Can u please let me know some solution that give answer of all my four questions. Or can you refer me to some sample code. I have tried boolean query but unable to do this.




> From: thienthanhomenh@gmail.com
> Date: Wed, 3 Feb 2010 04:59:49 +0900
> Subject: Re: Getting DF & IDF
> To: java-user@lucene.apache.org
>
> with my idea,
> using BooleanQuery, you can make every thing.
>
>
> On Mon, Feb 1, 2010 at 10:44 PM, Asif Nawaz <asifnawaz@hotmail.com> wrote:
>
> >
> > Hi, I am new to use lucene, I have a query string of multiple terms. i) i
> > want to return query string by removing stop words and stemmed version of
> > the query.
> > ii) second i want to get tf and idf of each term in a query, how to get it?
> >
> >
> >
> >
> >
> >
> >
> > Asif
> >
> >
> > _________________________________________________________________
> > Hotmail: Trusted email with powerful SPAM protection.
> > https://signup.live.com/signup.aspx?id=60969
> >

_________________________________________________________________
Hotmail: Trusted email with Microsoft’s powerful SPAM protection.
https://signup.live.com/signup.aspx?id=60969
Re: Getting DF & IDF [ In reply to ]
Hi,
I am not sure if you are still searching the answer for your question. If
so, then please read on...

You can get the DF & IDF for each of the query terms in the query as below..

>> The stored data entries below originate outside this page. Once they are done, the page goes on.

Calculated properties

| crystal | symmetry | method | computed band gap [eV] |
|---|---|---|---|
| trigonal Sn3SSe2Te3 | P3m1 | HSE06 | 0.00 |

First-principles data

* tetragonal Cu$_{2}$GaBS$_{4}$ [I$\bar{4}$], at 300 K: DFT (r2SCAN) κ$_{L}$,a 6.7 W/m·K, κ$_{L}$ along b 6.7 W/m·K, c-axis lattice thermal conductivity 7.2 W/m·K
* bütschliite K$_{2}$Ca(CO$_{3}$)$_{2}$: DFT (r2SCAN) hole polaron binding energy (Fröhlich model) 354 meV, binding energy E$_{b}$ of the Frohlich electron polaron 214 meV
* Ti2AlC MAX phase [P63/mmc]: DFT (r2SCAN) Drude plasma energy 4.0 eV, Fermi-surface rms of the electron group velocity 0.52 ×10⁶ m/s, ω$_{log}$ 35 meV, λ-weighted rms phonon frequency √⟨ω²⟩ 43 meV, product λ⟨ω²⟩ of electron-phonon coupling strength and mean-square phonon energy 290 meV², phonon energy ħω where cumulative λ(ω) reaches λ/2 34 meV
* cubic strontium tin oxide [Pm$\bar{3}$m]: DFT (r2SCAN) static dielectric constant κ 40; vs measured: SrSnO3 (Pnma): static permittivity = 12 (ceramic)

With DFT-r2SCAN, we obtain for the (010) facet of C49 HfGe2 an E_vac − EF of 4.28 eV.
Calculations on the (100) facet of Sc2GeSe (I41/amd, #141) with DFT-r2SCAN yield an E_vac − EF of 4.07 eV.
With DFT-r2SCAN, we obtain for the (100) facet of RbIr4Sb12 (Im-3, #204) an E_vac − EF of 4.33 eV.
With DFT-PBEsol, we obtain for the (101) surface of YCuSb2 (P4/nmm) an E_vac − EF of 4.51 eV.
With DFT-r2SCAN, we obtain for the (011) facet of Pd4InGe (Pnma, #62) an E_vac − EF of 4.47 eV.
With DFT-r2SCAN, we obtain for the (001) facet of Ti3Nb2C4 (C2/m, #12) an E_vac − EF of 3.42 eV.
Calculations on the (110) facet of RhPd3Sb8 (P2/m, #10) with r2SCAN+rVV10 yield an E_vac − EF of 4.81 eV.
With DFT-r2SCAN, we obtain for the (101) facet of YRh2B2C (I4/mmm, #139) an E_vac − EF of 3.23 eV.
With DFT-r2SCAN, we obtain for the (01-12) facet of Ti3O2 (R-3c, #167) an E_vac − EF of 2.91 eV.
Calculations on the (10-10) facet of CaNi2Zn3 (P6/mmm, #191) (nonmagnetic calculation) with DFT-r2SCAN yield an E_vac − EF of 3.90 eV.
With DFT-r2SCAN, we obtain for the (013) facet of TcNi2 (Immm, #71) (nonmagnetic calculation) an E_vac − EF of 5.11 eV.
With DFT-r2SCAN, we obtain for the (031) facet of W2Mo3Si3 (Ibam, #72) an E_vac − EF of 4.47 eV.
Calculations on the (101) surface of Zr6Sn2O (P4/mnc) with DFT-r2SCAN yield an E_vac − EF of 4.00 eV.
With DFT-r2SCAN, we obtain for the (11-24) facet of NiAs-type TiSb an E_vac − EF of 4.07 eV.
With DFT-r2SCAN, we obtain for the (021) surface of Mn3Zn11 (Immm) an E_vac − EF of 4.30 eV.
With DFT-r2SCAN, we obtain for the (105) surface of Dy2CO (I41/amd) an E_vac − EF of 2.59 eV.
Calculations on the (01-18) facet of HfNb2C2 (R-3m, #166) with DFT-r2SCAN yield an E_vac − EF of 3.59 eV.
With DFT-r2SCAN, we obtain for the (110) facet of CuSn4S8 (F-43m, #216) an E_vac − EF of 6.06 eV.
Calculations on the (105) facet of Sc2ZrN3 (Immm, #71) with DFT-r2SCAN yield an E_vac − EF of 1.85 eV.
Calculations on the (110) facet of HgCd2 (I4/mmm, #139) with DFT-r2SCAN yield an E_vac − EF of 3.92 eV.
Calculations on the (100) facet of InIr2O6 (P21/m, #11) with DFT-r2SCAN yield an E_vac − EF of 5.88 eV.
With DFT-r2SCAN, we obtain for the (023) facet of Nb4GaC2 (Cmcm, #63) an E_vac − EF of 3.73 eV.
Calculations on the (100) facet of MgNiAl3 (P21/m, #11) (nonmagnetic calculation) with DFT-r2SCAN yield an E_vac − EF of 4.18 eV.
Calculations on the (0001) facet of YHg3 (P63/mmc, #194) with DFT-r2SCAN yield an E_vac − EF of 3.86 eV.
Calculations on the (02-1) facet of CuS2Br6 (P-1, #2) with r2SCAN+rVV10 yield an E_vac − EF of 5.53 eV.
With DFT-r2SCAN, we obtain for the (2-1-13) facet of Zr2Se3 (R-3, #148) an E_vac − EF of 4.30 eV.
With DFT-PBEsol, we obtain for the (311) surface of Mg2VRh5B2 (P4/mbm) an E_vac − EF of 4.42 eV.
With DFT-r2SCAN, we obtain for the (111) facet of L21 Pd2HfIn an E_vac − EF of 4.60 eV.
With DFT-PBEsol, we obtain for the (10-12) facet of LaMg2Bi2 (P-3m1, #164) an E_vac − EF of 3.65 eV.
With DFT-r2SCAN, we obtain for the (10-1) surface of Y4Pd2InGe4 (C2/m) an E_vac − EF of 2.73 eV.
Calculations on the (061) surface of Hf2CuGe4 (Cmcm) with r2SCAN+rVV10 yield an E_vac − EF of 4.63 eV.
With DFT-r2SCAN, we obtain for the (112) facet of BaPdCd2 (Cmcm, #63) an E_vac − EF of 2.90 eV.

IndexReader reader = IndexReader.open(FSDirectory.open(new File(indexDir)),
true);

//Create a FilterIndexReader to invoke the abstract methods
FilterIndexReader filterIndexReader = new FilterIndexReader(reader);

//Number of documents in the index
int numDocs = filterIndexReader.numDocs();

//Iterate over each of the query words
for(String queryWord : queryWords){
Term term = new Term(searchField, queryWord.toLowerCase());

int docFreq = 0;
try {
docFreq = filterIndexReader.docFreq(term);
} catch (IOException e) {
logger.log(Level.SEVERE, null, e);
}

//Calculate IDF
double idf = 0.0;
if(docFreq > 0){
idf = Math.log10((double) numDocs / docFreq);
}

System.out.println(queryWord + "\tDF -" + docFreq + "\tIDF -" + idf);
}

--
View this message in context: http://lucene.472066.n3.nabble.com/Getting-DF-IDF-tp547386p844962.html
Sent from the Lucene - Java Users mailing list archive at Nabble.com.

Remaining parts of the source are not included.